Super sting: Superannuation fees come under fire from the Grattan Institute

The introduction of a tender process to select low-fee default superannuation funds for new workers would help reduce high super fees for individuals, according to a report published today by the Grattan Institute.

The Grattan Institute’s report Super Sting: How to stop Australians paying too much for superannuation, reveals Australian workers are paying around $10 billion, or 50%, more than what they should be in superannuation fees.

Based on the current fee levels, the average worker’s retirement savings will be docked 20% over their working life.

The institute wants the government to make it easier for individuals to swap superannuation funds by directing taxpayers to an ATO-hosted platform that compares their funds’ fees with the default fund when they submit their annual tax returns.

Once on the platform, individuals would be able to click a single button to switch their super to the default fund.

The proposal would likely boost the number of people opting to change super funds, creating additional paperwork for small business owners.

However, the Grattan Institute’s productivity growth program director and author of the report, Jim Minifie, told SmartCompany the institute does not expect the proposals would have a disruptive impact on small business.

“We’ve designed the system to be as painless as possible,” said Minifie, who said the proposals are designed to operate within the ATO’s existing infrastructure.

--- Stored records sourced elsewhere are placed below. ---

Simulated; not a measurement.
{"formula": "Sc4Co2PtZn", "space_group": "R-3m", "property": "orbital make-up of the electronic states", "method": {"name": "r²SCAN, with Löwdin's projections of the states", "program": "our DFT code", "known_error": "In our tests on 61 crystals, our DFT code and VASP agreed within 0.05 eV on a centre and 1 point on a share nine times in ten, but another choice of orbitals often changes a share by 10 to 60% of itself, and typically moves a centre by 0.1 eV, or by 0.3 for an early metal's d and 0.7 for a metal's p."}, "notes": ["Our DFT code projects the states on free atoms' orbitals, made orthogonal by Löwdin's method, and our own script averages over energy, so counts and shares are approximate.", "A shell's centre is the mean energy of the middle 80% of its filled states, over all its element's atoms, and its marks are the means around their 10% and 90% points. Its count includes its share of the bonds, so a formally empty shell has one too.", "In our tests against measurement (in arXiv:1505.05245 and arXiv:2007.11150), r²SCAN put the d states of Zn and Cd 1.6 to 3.2 eV too high.", "Energies are from the Fermi level, and states are counted down to −12 eV, or −17 for Sc 3d and Zn 3d. A shell may have gaps between its marks, so its centre is a mean and needn't be a level. Weight in a distant band can pull a mark far out, and the centre too.", "Densities of states are of both spins, and are converged to about 5%, except beside narrow peaks and in dips. Those at the Fermi level are averaged over about 0.1 eV, so beside a steep edge they take in its tail.", "The rest of the states lies in shells that aren't named, such as most elements' outer s, or in no orbital, as between the atoms. Most metals' empty p shells aren't projected on, so their neighbours' counts and shares take in part of that weight.", "The d shell of Sc is wide enough to take in part of the neighbours' states, so its weight in the filled states and at the Fermi level can be too high.", "These states are calculated without spin–orbit coupling, which would split Pt 5d.", "The remaining notes are on the crystal's structure and ground state.", "r²SCAN puts the magnetic metals Cr, Fe and Co too low in energy beside many of their compounds, so one that has been made can seem unstable, most of all where that element is among its competing phases.", "r²SCAN can give a metal moments that are too large, or that the real one lacks, and can choose the wrong order."], "values": {"filled_shells": {"Sc 3d": {"electrons_per_atom": 2.0, "centre_eV": -1.98, "lower_mark_eV": -4.5, "upper_mark_eV": -0.4}, "Co 3d": {"electrons_per_atom": 7.8, "centre_eV": -1.98, "lower_mark_eV": -3.2, "upper_mark_eV": -1.1}, "Pt 5d": {"electrons_per_atom": 8.9, "centre_eV": -4.1, "lower_mark_eV": -4.6, "upper_mark_eV": -2.8}, "Zn 3d": {"electrons_per_atom": 9.9, "centre_eV": -7.24, "lower_mark_eV": -7.3, "upper_mark_eV": -7.2}}, "states_at_the_fermi_level_per_eV_per_atom": 0.49, "mean_states_per_eV_per_atom_in_ranges_from_the_fermi_level": {"−1.5 to 0 eV": 0.98, "−0.3 to 0 eV": 0.45, "0 to 0.3 eV": 0.45, "0 to 1.5 eV": 0.7}, "shares_at_the_fermi_level_percent": {"Sc 3d": 49, "Co 3d": 13, "Pt 5d": 2, "the rest": 35}, "states_at_the_fermi_level_per_eV_per_atom_of_its_element": {"Sc 3d": 0.49, "Co 3d": 0.27, "Pt 5d": 0.08, "Zn 3d": 0.018}}, "structure": {"cell": {"a": 4.567, "c": 22.469}, "sites": [["Sc", "6c", 0, 0, 0.1241], ["Sc", "6c", 0, 0, 0.3745], ["Co", "6c", 0, 0, 0.2494], ["Pt", "3a", 0, 0, 0], ["Zn", "3b", 0, 0, 0.5]], "relaxed_in": "r²SCAN", "starting_structure": "a calculated one from the Alexandria database"}, "ground_state": {"method": "r²SCAN", "program": "our DFT code", "energy_above_hull_meV_per_atom": 21, "magnetic_order": "antiferromagnetic"}, "notes_on_the_results": {"notes": ["Within 1.5 eV of the Fermi level the density of states, per eV and atom and averaged over about 0.1 eV, is highest (2.29) at −1.40 eV. It stays above half of that from −1.58 to −0.98 eV, which reaches beyond those 1.5 eV. Within 1.5 eV of the Fermi level it is lowest (0.43) at +0.20 eV."]}, "run_times": {"this_property": ["Our DFT code, r²SCAN single point with density of states (16 atoms, 320 k-points, 2,025-point k-mesh for the density of states, spin-polarised): 2.6 min on 16 vCPUs (AMD EPYC)."]}}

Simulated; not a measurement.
{"molecule": "NbCl3", "what": "The cross section and rate for the ionisation of niobium trichloride by electrons, with its polarisability, in the gas", "formula": "Cl3Nb", "about": "Each species is calculated as one molecule in vacuum, in its lowest form found. Molecules are chosen to fill series, and some have never been made.", "series": ["The ions of MCl3, in the gas", "The ions of NbX3, in the gas", "The ions of NbFₙCl3, in the gas", "The ions of NbF₃₋ₙClₙ, in the gas", "The ions of NbClₙ, in the gas"], "method": {"structure": "The lowest form found of the neutral, a triplet, from starts that the learned potential OrbMol-v2 proposed. It was relaxed in ωB97X-D3(BJ), in PySCF.", "cross_section": "The binary-encounter-Bethe (BEB) model of Kim and Rudd (Phys. Rev. A 50, 3954), a formula with no fitted constant, on the binding and kinetic energies of Hartree–Fock orbitals from PySCF 2.15.1. Those are in def2-TZVP. The highest level is moved to ωB97M-V's vertical ionisation energy, and the others keep Hartree–Fock's, which are often too deep. The rates depend strongly on those levels, so they're rougher than the peak. It's the total over all the ions that a collision gives, but leaves out excitation followed by autoionisation. Atoms beyond Ne have that basis uncontracted, and SBKJC core potentials, after Huo and Kim (Chem. Phys. Lett. 319, 576). Ionisation from those cores is left out. With a transition metal, Hartree–Fock can settle in another electronic state than DFT's, which wasn't tested for here. Where a repeat of such a molecule found another state, the peak moved by up to 14%.", "dipole_and_polarisability": "ωB97M-V without its VV10 term, in PySCF, with all electrons in x2c-TZVPPall and diffuse functions. The polarisability is the electronic part alone, from the dipole in small static fields."}, "checks_against_measurements": ["On 1 measured peak cross section of a transition metal's compound, BEB is off by 0.30 Å² (2.0%), but that is too few to judge.", "The rates, and the cross sections away from the peak, aren't checked.", "On 16 measured polarisabilities (of hydrides, halides, three metallocenes and OsO4), ωB97M-V is off by a mean of 0.31 Å³ (3.6%), which passes the limit of 6% that was set beforehand, as do its trends. It had no case like this one, so this counts as unchecked."], "vertical_ionisation_energy_eV": {"ωB97M-V": 8.34, "PBE0-D3(BJ)": 8.25, "r²SCAN-D4": 8.05, "B2GP-PLYP-D3(BJ)": 8.11, "CCSD(T)": 8.18}, "Hartree–Fock_orbitals_[binding_eV,kinetic_eV,electrons]": [[10.4, 43.5, 1, "moved to the ionisation energy"], [10.9, 38.4, 1], [12.6, 23.4, 2], [13.0, 22.4, 2], [13.4, 23.1, 5], [13.7, 22.6, 2], [14.3, 25.9, 2], [14.4, 29.8, 1], [14.5, 26.1, 2], [15.1, 25.1, 1], [15.5, 27.9, 1], [29.3, 16.2, 4], [30.0, 15.5, 2], [45.4, 46.8, 1], [46.7, 45.0, 1], [47.6, 44.7, 1], [49.5, 45.0, 2], [50.3, 45.0, 1], [76.4, 31.1, 1], [78.8, 30.7, 1]], "BEB_cross_section_Å²": {"10 eV": 0.14, "12 eV": 0.357, "15 eV": 1.59, "20 eV": 5.02, "30 eV": 9.26, "50 eV": 12.6, "70 eV": 13.2, "100 eV": 12.8, "200 eV": 9.99, "500 eV": 5.79, "1000 eV": 3.49}, "its_peak": {"eV": 72, "Å²": 13.2}, "BEB_rate_coefficient_for_Maxwellian_electrons_m³_per_s": {"kT = 2 eV": {"value": 2.9e-16, "with_the_methods'_highest_and_lowest_ionisation_energies": [2.9e-16, 3.2e-16]}, "kT = 3 eV": {"value": 2.5e-15, "with_the_methods'_highest_and_lowest_ionisation_energies": [2.5e-15, 2.6e-15]}, "kT = 5 eV": {"value": 1.7e-14, "with_the_methods'_highest_and_lowest_ionisation_energies": [1.7e-14, 1.7e-14]}, "kT = 10 eV": {"value": 9.2e-14, "with_the_methods'_highest_and_lowest_ionisation_energies": [9.2e-14, 9.3e-14]}}, "in_ωB97M-V": {"dipole_moment_D": 0.95, "mean_polarisability_Å³": 13.2}, "atoms_in_ωB97X-D3(BJ)_Å": "Nb 0.000 0.000 0.000; Cl 1.046 -1.486 -1.384; Cl 0.011 2.249 -0.274; Cl -1.065 -1.096 1.697", "run_times": ["ωB97X-D3(BJ) relaxations of a neutral species, with its vibrations, and its single points in four functionals and with spin–orbit coupling, and its ions at that structure, its Hartree–Fock orbitals and its dipole in small fields, in PySCF (4 atoms): 799 s on 4 vCPUs (AMD EPYC)."]}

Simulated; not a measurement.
{"formula": "WMoSeS3", "space_group": "P3m1", "property": "orbital make-up of the electronic states", "method": {"name": "r²SCAN+rVV10, with Löwdin's projections of the states", "program": "our DFT code", "known_error": "In our tests on 61 crystals, our DFT code and VASP agreed within 0.05 eV on a centre and 1 point on a share nine times in ten, but another choice of orbitals often changes a share by 10 to 60% of itself, and typically moves a centre by 0.1 eV, or by 0.3 for an early metal's d and 0.7 for a metal's p."}, "notes": ["Our DFT code projects the states on free atoms' orbitals, made orthogonal by Löwdin's method, and our own script averages over energy, so counts and shares are approximate.", "A shell's centre is the mean energy of the middle 80% of its filled states, over all its element's atoms, and its marks are the means around their 10% and 90% points. Its count includes its share of the bonds, so a formally empty shell has one too.", "Energies are from the valence-band top, and states are counted down to −17 eV. A shell may have gaps between its marks, so its centre is a mean and needn't be a level. Weight in a distant band can pull a mark far out, and the centre too.", "The shares of the highest filled and the lowest empty state are means over any states that are degenerate with them. Those within 0.3 eV can differ, since a flatter band nearby can outweigh that state.", "The rest of the states lies in shells that aren't named, such as most elements' outer s, or in no orbital, as between the atoms. Most metals' empty p shells aren't projected on, so their neighbours' counts and shares take in part of that weight.", "These states are calculated without spin–orbit coupling, which would split Se 4p and W 5d.", "The remaining notes are on the crystal's structure and ground state.", "With spin–orbit coupling a gap in r²SCAN+rVV10 is usually too narrow, so it needn't be nearer the real one than the gap without."], "caution": "The crystal's structure or ground state is in some doubt; see the notes after the results.", "structure": {"cell": {"a": 3.203, "c": 25.254}, "sites": [["W", "1a", 0, 0, 0], ["W", "1b", "1/3", "2/3", 0.2549], ["Mo", "1a", 0, 0, 0.5091], ["Mo", "1b", "1/3", "2/3", 0.7543], ["Se", "1a", 0, 0, 0.1876], ["Se", "1a", 0, 0, 0.3223], ["S", "1a", 0, 0, 0.693], ["S", "1a", 0, 0, 0.8155], ["S", "1b", "1/3", "2/3", 0.0614], ["S", "1b", "1/3", "2/3", 0.4478], ["S", "1b", "1/3", "2/3", 0.5703], ["S", "1b", "1/3", "2/3", 0.9386]], "relaxed_in": "r²SCAN+rVV10", "starting_structure": "a calculated one from the Alexandria database"}, "values": {"filled_shells": {"W 5d": {"electrons_per_atom": 5.0, "centre_eV": -3.47, "lower_mark_eV": null, "upper_mark_eV": -0.9}, "Mo 4d": {"electrons_per_atom": 5.1, "centre_eV": -3.82, "lower_mark_eV": null, "upper_mark_eV": -1.4}, "Se 4p": {"electrons_per_atom": 4.2, "centre_eV": -3.52, "lower_mark_eV": -6.1, "upper_mark_eV": -1.1}, "S 3p": {"electrons_per_atom": 4.3, "centre_eV": -4.13, "lower_mark_eV": -6.4, "upper_mark_eV": -2.0}}, "shares_within_0.3_eV_of_the_valence_band_top_percent": {"W 5d": 61, "Se 4p": 17, "S 3p": 10, "Mo 4d": 7, "the rest": 5}, "shares_within_0.3_eV_of_the_conduction_band_bottom_percent": {"Mo 4d": 70, "S 3p": 21, "W 5d": 2, "Se 4p": 1, "the rest": 6}, "shares_of_the_highest_filled_state_percent": {"W 5d": 44, "S 3p": 23, "Mo 4d": 17, "Se 4p": 9, "the rest": 7}, "shares_of_the_lowest_empty_state_percent": {"Mo 4d": 81, "S 3p": 12, "the rest": 7}}, "ground_state": {"method": "r²SCAN+rVV10", "program": "our DFT code", "energy_above_hull_meV_per_atom": 26, "magnetic_order": "none"}, "notes_on_the_results": {"notes": ["Part of W 5d lies far down, among the s bands, which pull its lower mark down to −9.0 eV, so that isn't given as a value.", "Part of Mo 4d lies far down, among the s bands, which pull its lower mark down to −9.0 eV, so that isn't given as a value.", "The remaining notes are on the crystal's structure and ground state.", "The crystal's relaxation moved far from the starting structure.", "At its size, the gap in r²SCAN+rVV10 is typically 20 to 40% too narrow, by our tests, and can be under half the real one."]}, "run_times": {"this_property": ["Our DFT code, r²SCAN+rVV10 single point with density of states (12 atoms, 363 k-points, 1,200-point k-mesh for the density of states): 36 s on 16 vCPUs (AMD EPYC)."]}}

While Minifie said it is “conceivable” that the process could affect small business owners in the short term if large numbers of workers opted to change super funds, he expects the number of people swapping funds would decrease over time.

Minifie said the institute’s proposals are designed to “preserve the current superannuation arrangements as much as possible”, with a focus to remain on choice between providers. He also said the Grattan Institute is not recommending the introduction of a government-run default fund.

Instead, the proposals are aimed at placing “intense price pressure” on super funds which would be competing in a tender process every two or three years to be selected as one of the default funds for new workers entering the workplace.

Minifie said around 70% of Australian workers have super in default funds, which are currently selected by employers or stipulated in awards. However, many of these workers are disengaged and not aware of the high level of fees that are taken out of their retirement savings each year.

The introduction of a tender process for default super funds is modelled on the experience of other countries such as Chile, which introduced a similar system in 2010. Since that time, super fees for new workers have dropped by 65%.

According to the institute, the level of super fees paid by Australians has remained relatively unchanged over the past decade, despite an almost tripling of the size of the country’s superannuation system, which should have resulted in lower fees.